IncepFormer: Efficient Inception Transformer with Pyramid Pooling for Semantic Segmentation
This work addresses the problem of efficient and accurate semantic segmentation for computer vision applications, presenting an incremental improvement over existing methods.
The authors tackled semantic segmentation by introducing IncepFormer, a Transformer-based architecture that integrates pyramid pooling and Inception-like modules to capture multi-scale features, achieving state-of-the-art accuracy with improved efficiency, such as 47.7% mIoU on ADE20K and 82.0% on Cityscapes.

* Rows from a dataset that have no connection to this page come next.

10.886, 10.951], [5.693, 7.76, 11.338], [2.444, 7.814, 11.287], [5.703, 3.356, 11.333], [2.436, 3.262, 11.363], [2.429, 1.364, 12.272], [5.552, 1.483, 12.294], [0.828, 6.982, 12.432], [2.418, 9.56, 12.429], [4.055, 6.958, 12.448], [0.836, 4.006, 12.508], [5.61, 9.594, 12.486], [4.049, 4.086, 12.535], [4.012, 11.156, 13.434], [0.732, 11.222, 13.43], [5.67, 5.565, 13.581], [2.431, 5.561, 13.584], [0.773, 1.78, 14.032], [4.01, 1.758, 14.034], [5.661, 7.322, 14.177], [2.427, 7.31, 14.18], [0.798, 8.995, 14.864], [4.032, 8.998, 14.871], [2.407, 3.38, 14.885], [5.647, 3.383, 14.884], [2.388, 0.291, 15.098], [5.633, 0.299, 15.114], [0.802, 5.882, 15.21], [4.043, 5.886, 15.216], [5.654, 7.541, 15.989], [2.414, 7.535, 15.991], [0.785, 1.912, 15.946], [4.02, 1.908, 15.942], [5.649, 9.329, 16.648], [2.409, 9.328, 16.65], [0.79, 3.709, 16.666], [4.029, 3.708, 16.664], [5.651, 5.308, 17.513], [2.411, 5.308, 17.513], [0.788, 10.932, 17.468], [4.026, 10.932, 17.468], [5.646, 2.226, 17.696], [2.408, 2.225, 17.697], [0.792, 7.849, 17.713], [4.031, 7.849, 17.714], [5.647, 9.465, 18.521], [2.408, 9.465, 18.521], [0.791, 3.827, 18.537], [4.029, 3.827, 18.536], [5.647, 11.265, 19.215], [2.409, 11.267, 19.212], [0.792, 5.658, 19.237], [4.031, 5.658, 19.236], [5.649, 7.264, 20.054], [2.411, 7.265, 20.052], [0.788, 1.655, 20.041], [4.032, 1.655, 20.041], [5.65, 4.18, 20.267], [2.412, 4.182, 20.267], [0.788, 9.792, 20.255], [4.028, 9.792, 20.255], [5.647, 11.393, 21.095], [2.409, 11.394, 21.086], [0.791, 5.783, 21.104], [4.031, 5.784, 21.104], [5.651, 1.974, 21.79], [2.413, 1.985, 21.758], [0.787, 7.574, 21.796], [4.032, 7.574, 21.796]]}, "structure_relaxed_in_r2scan": {"lattice_angstrom": [[6.478, 0.0, 0.0], [0.0, 11.219, 0.0], [0.991, 5.791, 36.675]], "species": ["Nb", "Nb", "Nb", "Nb", "Nb", "Nb", "Nb", "Nb", "B", "B", "B", "B", "B", "B", "B", "B", "Nb", "Nb", "Nb", "Nb", "Nb", "Nb", "Nb", "Nb", "O", "O", "O", "O", "O", "O", "O", "O", "Nb", "Zn", "Zn", "Zn", "Zn", "O", "O", "O", "Zn", "O", "O", "O", "O", "O", "Zn", "Zn", "Zn", "Zn", "Zn", "Zn", "Zn", "Zn", "Zn", "Zn", "Zn", "O", "O", "O", "O", "O", "O", "O", "O", "Zn", "Zn", "Zn", "Zn", "Zn", "Zn", "Zn", "Zn", "O", "O", "O", "O", "O", "O", "O", "O", "Zn", "Zn", "Zn", "Zn", "Zn", "Zn", "Zn", "Zn", "O", "O", "O", "O", "O", "O", "O", "O", "Zn", "Zn", "Zn", "Zn", "Zn", "Zn", "Zn", "Zn", "O", "O", "O", "O", "O", "O", "O", "O", "Zn", "Zn", "Zn", "Zn", "Zn", "Zn", "Zn", "Zn", "O", "O", "O", "O", "O", "O", "O", "O", "Zn", "Zn", "Zn", "Zn", "Zn", "Zn", "Zn", "Zn", "O", "O", "O", "O", "O", "O", "O", "O", "Zn", "Zn", "Zn", "Zn", "Zn", "Zn", "O", "O", "O", "O", "O", "O", "O", "O", "Nb", "Nb", "Nb", "Nb", "Nb", "Nb", "Nb", "Nb", "B", "B", "B", "B", "B", "B", "B", "B", "Nb", "Nb", "Nb", "Nb", "Nb", "Nb", "Nb", "Nb", "B", "B", "B", "B", "B", "B", "B", "B", "Nb", "Nb", "Nb", "Nb", "Nb", "Nb", "Nb", "Nb", "B", "B", "B", "B", "B", "B", "B", "B", "Nb", "Nb", "Nb", "Nb", "Nb", "Nb", "Nb", "Nb", "B", "B", "B", "B", "B", "B", "B", "B"], "cartesian_positions_angstrom": [[4.665, 3.384, -14.134], [1.427, 3.367, -14.133], [3.065, 9.006, -14.075], [6.283, 9.005, -14.077], [4.67, 0.291, -13.844], [6.29, 5.9, -13.875], [3.045, 5.898, -13.87], [1.432, 0.291, -13.855], [1.438, 7.534, -13.131], [4.674, 7.51, -13.066], [3.051, 1.925, -13.068], [6.279, 1.925, -13.069], [3.047, 3.748, -12.502], [4.679, 9.342, -12.35], [1.441, 9.354, -12.45], [6.262, 3.749, -12.499], [6.379, 10.959, -11.434], [2.989, 10.955, -11.424], [4.66, 5.301, -11.512], [1.413, 5.191, -11.514], [-0.068, 7.838, -11.367], [2.949, 7.848, -11.362], [1.418, 2.417, -11.396], [4.659, 2.367, -11.334], [1.456, 0.716, -10.186], [1.449, 6.804, -10.179], [4.689, 7.114, -10.076], [4.704, 0.471, -10.056], [4.566, 3.878, -9.952], [1.325, 3.867, -9.922], [6.683, 9.403, -9.883], [2.716, 9.408, -9.84], [4.698, 9.368, -10.022], [4.82, 6.57, -8.156], [1.606, 0.959, -8.202], [1.578, 6.499, -8.225], [3.331, 3.731, -8.321], [4.797, 8.555, -7.628], [3.196, 11.274, -7.444], [6.499, 11.268, -7.451], [0.088, 3.727, -8.317], [3.213, 5.599, -7.603], [6.419, 5.596, -7.599], [1.745, 2.795, -7.543], [4.978, 2.782, -7.546], [1.553, 8.259, -7.319], [4.848, 0.92, -8.085], [0.136, 9.398, -7.901], [2.982, 9.404, -7.828], [-0.018, 5.587, -5.598], [1.592, 8.35, -5.357], [0.005, 0.049, -5.476], [1.656, 2.834, -5.582], [3.236, 5.588, -5.6], [4.839, 8.429, -5.558], [3.227, 0.056, -5.466], [4.895, 2.83, -5.577], [4.85, 6.563, -4.959], [6.446, 9.366, -4.914], [4.856, 0.965, -4.897], [6.509, 3.746, -4.919], [1.612, 6.466, -4.896], [3.226, 9.363, -4.921], [1.614, 0.977, -4.884], [3.278, 3.746, -4.918], [4.858, 6.545, -2.929], [6.478, 9.35, -2.929], [4.858, 0.935, -2.929], [6.478, 3.74, -2.929], [1.619, 6.545, -2.929], [3.239, 9.35, -2.929], [1.619, 0.935, -2.929], [3.239, 3.74, -2.929], [0.0, 5.61, -2.296], [1.619, 8.415, -2.296], [0.0, 0.0, -2.296], [1.619, 2.805, -2.296], [3.239, 5.61, -2.296], [4.858, 8.415, -2.296], [3.239, 0.0, -2.296], [4.858, 2.805, -2.296], [0.0, 5.61, -0.316], [1.619, 8.415, -0.316], [0.0, 0.0, -0.316], [1.619, 2.805, -0.316], [3.239, 5.61, -0.316], [4.858, 8.415, -0.316], [3.239, 0.0, -0.316], [4.858, 2.805, -0.316], [4.858, 6.545, 0.316], [6.478, 9.35, 0.316], [4.858, 0.935, 0.316], [6.478, 3.74, 0.316], [1.619, 6.545, 0.316], [3.239, 9.35, 0.316], [1.619, 0.935, 0.316], [3.239, 3.74, 0.316], [4.858, 6.545, 2.296], [6.478, 9.35, 2.296], [4.858, 0.935, 2.296], [6.478, 3.74, 2.296], [1.619, 6.545, 2.296], [3.239, 9.35, 2.296], [1.619, 0.935, 2.296], [3.239, 3.74, 2.296], [0.0, 5.61, 2.929], [1.619, 8.415, 2.929], [0.0, 0.0, 2.929], [1.619, 2.805, 2.929], [3.239, 5.61, 2.929], [4.858, 8.415, 2.929], [3.239, 0.0, 2.929], [4.858, 2.805, 2.929], [-0.056, 5.55, 4.91], [1.603, 8.425, 4.914], [0.029, 0.028, 4.908], [1.608, 2.776, 4.907], [3.177, 5.662, 4.879], [4.852, 8.421, 4.913], [3.275, -0.001, 4.924], [4.879, 2.798, 4.91], [4.82, 6.534, 5.522], [6.46, 9.381, 5.513], [4.89, 0.945, 5.58], [6.491, 3.697, 5.625], [1.538, 6.534, 5.505], [3.231, 9.348, 5.529], [1.654, 0.926, 5.59], [3.237, 3.766, 5.429], [4.736, 6.524, 7.486], [3.209, 3.896, 7.339], [1.366, 6.603, 7.472], [0.047, 9.415, 7.484], [3.16, 9.312, 7.529], [4.951, 0.975, 7.568], [0.043, 3.593, 7.636], [1.736, 0.91, 7.587], [1.563, 8.405, 8.065], [4.872, 8.392, 8.047], [1.784, 2.791, 8.209], [3.371, 11.187, 8.186], [3.046, 5.699, 8.116], [4.722, 2.87, 8.178], [6.3, 5.506, 8.162], [0.097, 0.046, 8.267], [5.074, 8.821, 9.877], [3.284, 2.651, 9.601], [3.862, 10.797, 10.106], [2.493, 6.057, 9.942], [5.764, 5.098, 9.988], [0.197, 10.952, 10.253], [4.058, 1.362, 10.848], [4.108, 5.494, 10.912], [0.921, 5.517, 10.953], [2.062, 10.869, 10.926], [5.71, 7.741, 11.288], [2.46, 7.79, 11.224], [5.729, 3.358, 11.318], [2.44, 3.261, 11.314], [2.448, 1.371, 12.34], [5.549, 1.484, 12.342], [0.842, 7.001, 12.44], [2.444, 9.584, 12.465], [4.066, 6.969, 12.454], [0.85, 4.008, 12.504], [5.592, 9.588, 12.536], [4.062, 4.081, 12.539], [4.013, 11.14, 13.461], [0.762, 11.236, 13.446], [5.686, 5.558, 13.569], [2.443, 5.562, 13.568], [0.787, 1.792, 14.068], [4.02, 1.779, 14.073], [5.679, 7.346, 14.153], [2.443, 7.341, 14.154], [0.815, 9.016, 14.867], [4.048, 9.007, 14.869], [2.424, 3.4, 14.895], [5.665, 3.393, 14.892], [2.406, 0.31, 15.112], [5.644, 0.315, 15.115], [0.816, 5.904, 15.185], [4.056, 5.907, 15.19], [5.671, 7.54, 15.974], [2.427, 7.543, 15.973], [0.801, 1.918, 15.947], [4.034, 1.91, 15.948], [5.662, 9.333, 16.625], [2.424, 9.327, 16.633], [0.805, 3.714, 16.648], [4.041, 3.711, 16.652], [5.665, 5.303, 17.49], [2.426, 5.306, 17.489], [0.802, 10.926, 17.458], [4.037, 10.925, 17.456], [5.658, 2.228, 17.681], [2.421, 2.226, 17.68], [0.806, 7.855, 17.689], [4.043, 7.853, 17.691], [5.66, 9.451, 18.492], [2.421, 9.452, 18.496], [0.805, 3.822, 18.515], [4.042, 3.82, 18.516], [5.657, 11.263, 19.191], [2.421, 11.262, 19.194], [0.803, 5.644, 19.21], [4.045, 5.644, 19.212], [5.661, 7.243, 20.023], [2.424, 7.246, 20.018], [0.8, 1.636, 20.022], [4.04, 1.638, 20.022], [5.662, 4.162, 20.238], [2.424, 4.168, 20.239], [0.798, 9.784, 20.212], [4.037, 9.783, 20.213], [5.658, 11.374, 21.058], [2.42, 11.371, 21.056], [0.801, 5.762, 21.068], [4.045, 5.762, 21.068], [5.66, 1.96, 21.765], [2.423, 1.969, 21.733], [0.8, 7.548, 21.752], [4.041, 7.547, 21.753]]}}], "notes_on_the_results": {"notes": ["in cell 1 the two interfaces together hold much more O than the semiconductor's formula gives, as the search could add and remove atoms; a real contact with less O to draw on could have another barrier", "at electron barriers under 0.37 eV the Fermi level is inside r²SCAN's own conduction band, whose electrons may hold the barrier up", "a negative interface energy may mean that the two crystals gain by reacting, or may come from where a free chemical potential was put in its range. The barrier is that of the arrangements found, and another search could give a different one", "the search could add or remove atoms at the chemical potentials given, as if from a reservoir, and the interface energy includes what that gained; had the two crystals been their only source, with pure elements left over, the same cells would give 1.90 J/m², or less if those elements reacted in turn"]}, "run_times": ["structure search with the learned potential PET-MAD, 3 runs (189 to 223 atoms): 867 to 1,014 s each on 16 vCPUs (AMD EPYC).", "r²SCAN relaxation in our DFT code (223 atoms): 473 s on 16 vCPUs (AMD EPYC).", "r²SCAN single point in our DFT code (223 atoms): 1,043 s on 16 vCPUs (Intel Xeon)."]}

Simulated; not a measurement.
{"formula": "FeTiO3", "space_group": "P1", "property": "dielectric response", "method": {"name": "r²SCAN+U (U = 2.5 eV on Fe and 1.4 eV on Ti) finite displacements for the vibrations and the Born charges, by forces and Berry phases, and HSE06 perturbation theory for the electronic permittivity, at 0 K, in its magnetic order", "program": "dft", "known_error": "In our tests of this method on magnetic insulators in which HSE06 gave a value, most of them with a U, the electronic permittivity was typically 5% from the measured one (12 crystals, whose mean errors reached 10%), and the static one typically 7% (15, many measured at room temperature, whose mean errors reached 21%)."}, "notes": ["Perturbation theory here doesn't take r²SCAN with spin, so the electronic permittivity is HSE06's, on the same structure.", "The indices and the reflectance, at normal incidence, hold well below the gap and above the vibrations, and the polarisability is by Clausius and Mossotti's relation. A single permittivity is a mean over directions, and the single index and the reflectance follow from the mean electronic permittivity. The principal indices are listed lowest first, and the birefringence is their spread.", "Tensors have x along a and y in the plane of a and b, and a Born tensor is that of the atom at its site's listed position, with a row for each direction of the field. An element's sites are numbered in the structure's order.", "The listed frequencies are harmonic, at Γ and transverse, with each degenerate set given once. Stability away from Γ wasn't calculated.", "The static permittivity is for a cell that keeps its shape, so it leaves out any part from a piezoelectric strain.", "The remaining notes are on the crystal's structure and ground state.", "The crystal's structure is within 0.1 Å of space group P-1.", "In our tests on oxides, the gap in r²SCAN with a U missed measured ones by 0.5 eV on average, and was about as often too wide as too narrow.", "r²SCAN+U can choose the wrong magnetic order, or give one to a crystal that really has none.", "With a U, an order of the d orbitals can distort a crystal far more than it really does."], "structure": {"cell": {"a": 5.078, "b": 5.108, "c": 5.515, "alpha": 63.23, "beta": 89.99, "gamma": 60.24}, "sites": [["Fe", "1a", 0, 0, 0], ["Fe", "1a", 0.2948, 0.4211, 0.8707], ["Ti", "1a", 0.5012, 0.002, 0.497], ["Ti", "1a", 0.791, 0.4189, 0.3739], ["O", "1a", 0.0817, 0.2237, 0.1917], ["O", "1a", 0.2027, 0.1983, 0.6662], ["O", "1a", 0.426, 0.4856, 0.2057], ["O", "1a", 0.585, 0.5438, 0.6675], ["O", "1a", 0.6947, 0.8758, 0.2057], ["O", "1a", 0.8633, 0.9314, 0.6752]], "relaxed_in": "r²SCAN+U (U = 2.5 eV on Fe and 1.4 eV on Ti)", "starting_structure": "a measured one from the Crystallography Open Database"}, "values": {"static_permittivity": 20.4, "electronic_permittivity": 5.27, "ionic_permittivity": 15.2, "refractive_index": 2.3, "principal_refractive_indices": [2.183, 2.345, 2.355], "birefringence": 0.171, "reflectance_below_the_gap": 0.155, "electronic_polarisability_Å3_per_formula_unit": 7.45, "static_permittivity_tensor": [[23.8, 0.7, -0.6], [0.7, 22.5, 0.5], [-0.6, 0.5, 15.1]], "electronic_permittivity_tensor": [[5.53, 0.02, 0.01], [0.02, 5.51, 0.01], [0.01, 0.01, 4.77]], "born_charges_e": [{"site": "Fe1", "mean": 2.5, "tensor": [[2.27, 0.25, 0.12], [0.17, 2.55, 0.25], [0.13, 0.31, 2.67]]}, {"site": "Fe2", "mean": 2.49, "tensor": [[2.68, 0.01, -0.26], [-0.05, 2.12, -0.04], [-0.28, -0.06, 2.68]]}, {"site": "Ti1", "mean": 5.11, "tensor": [[5.76, 0.09, -0.19], [0.05, 5.78, 0.17], [-0.04, -0.04, 3.78]]}, {"site": "Ti2", "mean": 5.1, "tensor": [[5.75, 0.07, 0.06], [0.03, 5.78, -0.01], [0.01, 0.17, 3.77]]}, {"site": "O1", "mean": -2.59, "tensor": [[-2.87, 0.64, 0.04], [0.72, -2.65, -0.89], [0.03, -0.77, -2.25]]}, {"site": "O2", "mean": -2.56, "tensor": [[-3.04, 0.9, 0.1], [0.9, -2.52, -0.74], [0.06, -0.71, -2.14]]}, {"site": "O3", "mean": -2.5, "tensor": [[-3.4, -0.61, -0.6], [-0.64, -2.0, 0.29], [-0.59, 0.29, -2.09]]}, {"site": "O4", "mean": -2.53, "tensor": [[-2.03, -0.4, 0.75], [-0.29, -3.39, 0.31], [0.7, 0.32, -2.17]]}, {"site": "O5", "mean": -2.51, "tensor": [[-1.78, -0.32, 0.67], [-0.28, -3.65, 0.32], [0.55, 0.26, -2.1]]}, {"site": "O6", "mean": -2.51, "tensor": [[-3.34, -0.62, -0.69], [-0.6, -2.02, 0.33], [-0.57, 0.23, -2.16]]}], "infrared_active_frequencies_cm-1": [171, 193, 198, 211, 226, 237, 252, 263, 279, 283, 298, 326, 336, 368, 372, 395, 413, 456, 464, 469, 486, 515, 527, 597, 602, 680, 688], "permittivity_that_each_adds": [0.06, 0.3, 0.23, 0.4, 0.2, 0.04, 2.0, 0.09, 0.01, 3.56, 2.81, 0.07, 0.07, 0.15, 0.04, 1.29, 0.97, 0.01, 0.01, 0.03, 0.93, 0.74, 1.01, 0.01, 0.01, 0.13, 0.0], "other_optical_frequencies_cm-1": [], "highest_polar_longitudinal_frequency_cm-1": 777}, "measured": ["Measured on FeTiO3 (ilmenite, R-3): highest zone-centre phonon 681.7 cm⁻¹ (300 K, Raman spectroscopy).", "Measured on FeTiO3 (ilmenite, R-3): refractive index 2.7 (at 589 nm, in the basal plane)."], "ground_state": {"method": "r²SCAN+U", "program": "dft", "energy_above_hull_meV_per_atom": 0, "magnetic_order": "antiferromagnetic"}, "notes_on_the_results": {"notes": ["Of the 15.2 that the ions add to the mean permittivity, 3.56 comes from the vibration at 283 cm⁻¹ (kinetic energy 74% O and 20% Ti), 2.81 from that at 298 cm⁻¹ (77% O and 18% Ti) and 2.00 from that at 252 cm⁻¹ (48% Fe and 47% O). The lowest vibration that adds 0.1 or more is at 193 cm⁻¹ (88% Fe), and adds 0.30. The polar vibrations' mean frequency, weighted by what each adds and taken over inverse squares, is 303 cm⁻¹.", "The lowest optical vibration's kinetic energy is 82% Fe and 15% Ti, and the highest one's 99% O.", "For comparison, the crystal was relaxed again and calculated wholly in PBEsol, with a U of 3.5 eV on Fe. Its volume there is 1.5% smaller. That gives a mean electronic permittivity of 6.48 and a static one of 23.2, with the lowest vibration at 170 cm⁻¹. That relaxation, and any run in PBEsol with phonons or Berry phases, count in this record's times, but not in its values.", "The remaining notes are on the crystal's structure and ground state.", "The crystal's relaxation began in space group R-3 with 10 atoms in the primitive cell, and didn't keep that symmetry."]}, "run_times": {"this_property": ["r²SCAN+U finite-difference Γ-point phonons with their ground state (20 atoms, 80 k-points, spin-polarised): 2.0 h on 16 vCPUs (AMD EPYC).", "r²SCAN+U single point with Berry-phase polarisation, 61 runs (20 atoms, 144 k-points, spin-polarised): 2.3 to 4.0 min each on 16 vCPUs (AMD EPYC), summing to 3.3 h.", "HSE06 single point (20 atoms, 24 k-points, spin-polarised): 15 min on 16 vCPUs (AMD EPYC).", "HSE06 DFPT permittivity and Born charges with their ground state (20 atoms, 24 k-points, spin-polarised): 52 min on 32 vCPUs (AMD EPYC).", "PBEsol+U single point, 4 runs (20 atoms, spin-polarised): from 15 s (24 k-points, light settings) to 35 s (48 k-points) on 4 vCPUs (AMD EPYC), summing to 1.7 min.", "PBEsol+U search for the lowest filling of the orbitals, 2 runs (20 atoms, 18 k-points, spin-polarised, light settings): 21 to 71 s each on 4 vCPUs (AMD EPYC).", "PBEsol+U relaxation, 2 runs (20 atoms, spin-polarised): 39 s (48 k-points, 9 steps) and 66 s (192 k-points, 2 steps) on 16 vCPUs (AMD EPYC).", "PBEsol+U single point with band energies, 2 runs (20 atoms, 192 k-points, spin-polarised): 32 s (bands at 45 k-points) and 46 s (bands at 133 k-points) on 16 vCPUs (AMD EPYC).", "PBEsol+U DFPT Γ-point phonons, permittivity and Born charges with their ground state (20 atoms, 80 k-points, 96-point k-mesh for the field's response in a reduced basis, spin-polarised): 2.2 h on 16 vCPUs (AMD EPYC).", "Together these used 153 vCPU-hours."]}}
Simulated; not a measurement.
{"defect": "a vacancy of O", "passivant": "2 F", "place": "2.0 Å into the amorphous Al₂O₃ from interface 1, amorphous InGaZnO₄ under amorphous Al₂O₃", "stack": "amorphous Al₂O₃ on amorphous InGaZnO₄", "series": ["the passivants of one O vacancy (at O122, a vacancy of O) in a stack of amorphous Al₂O₃ on amorphous InGaZnO₄, by the passivant", "2 F at the O vacancy of amorphous Al₂O₃ in a stack of amorphous Al₂O₃ on amorphous InGaZnO₄, by its depth at interface 1, amorphous InGaZnO₄ under amorphous Al₂O₃"], "model": "The clean cell has 270 atoms and is 11.0 × 11.0 Å in the plane. It repeats 14 Å of amorphous InGaZnO₄ and 11 Å of amorphous Al₂O₃, with no vacuum. The periodic stack has 14 Å of amorphous InGaZnO₄ and 11 Å of amorphous Al₂O₃, with two abrupt interfaces and no hydrogen. Both glasses were melted and quenched together, with walls to keep their cations from mixing, on the learned potential NEP89, and then annealed on the learned potential PET-MAD, while a restraint kept the layers from polarising along the normal. This one was chosen from 8 that r²SCAN relaxed, by their energies, gaps, built-in fields and odd coordinations. r²SCAN aged it by keeping whichever of 630 local disturbances lowered it, and relaxed its atoms and its period at a fixed area. The disorder of so small a cell leaves a built-in field of about 0.4 V/nm in the amorphous InGaZnO₄, in r²SCAN. It is one model of many possible local structures.", "method": "Plane-wave PAW DFT in our DFT code, with waves that fade out about a cutoff of 510 eV and end at 561, the one k-point (¼, ¼, ¼) and 0.01 eV of Gaussian smearing. The meta-GGA r²SCAN and the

Semantic segmentation usually benefits from global contexts, fine localisation information, multi-scale features, etc. To advance Transformer-based segmenters with these aspects, we present a simple yet powerful semantic segmentation architecture, termed as IncepFormer. IncepFormer has two critical contributions as following. First, it introduces a novel pyramid structured Transformer encoder which harvests global context and fine localisation features simultaneously. These features are concatenated and fed into a convolution layer for final per-pixel prediction. Second, IncepFormer integrates an Inception-like architecture with depth-wise convolutions, and a light-weight feed-forward module in each self-attention layer, efficiently obtaining rich local multi-scale object features. Extensive experiments on five benchmarks show that our IncepFormer is superior to state-of-the-art methods in both accuracy and speed, e.g., 1) our IncepFormer-S achieves 47.7% mIoU on ADE20K which outperforms the existing best method by 1% while only costs half parameters and fewer FLOPs. 2) Our IncepFormer-B finally achieves 82.0% mIoU on Cityscapes dataset with 39.6M parameters. Code is available:github.com/shendu0321/IncepFormer.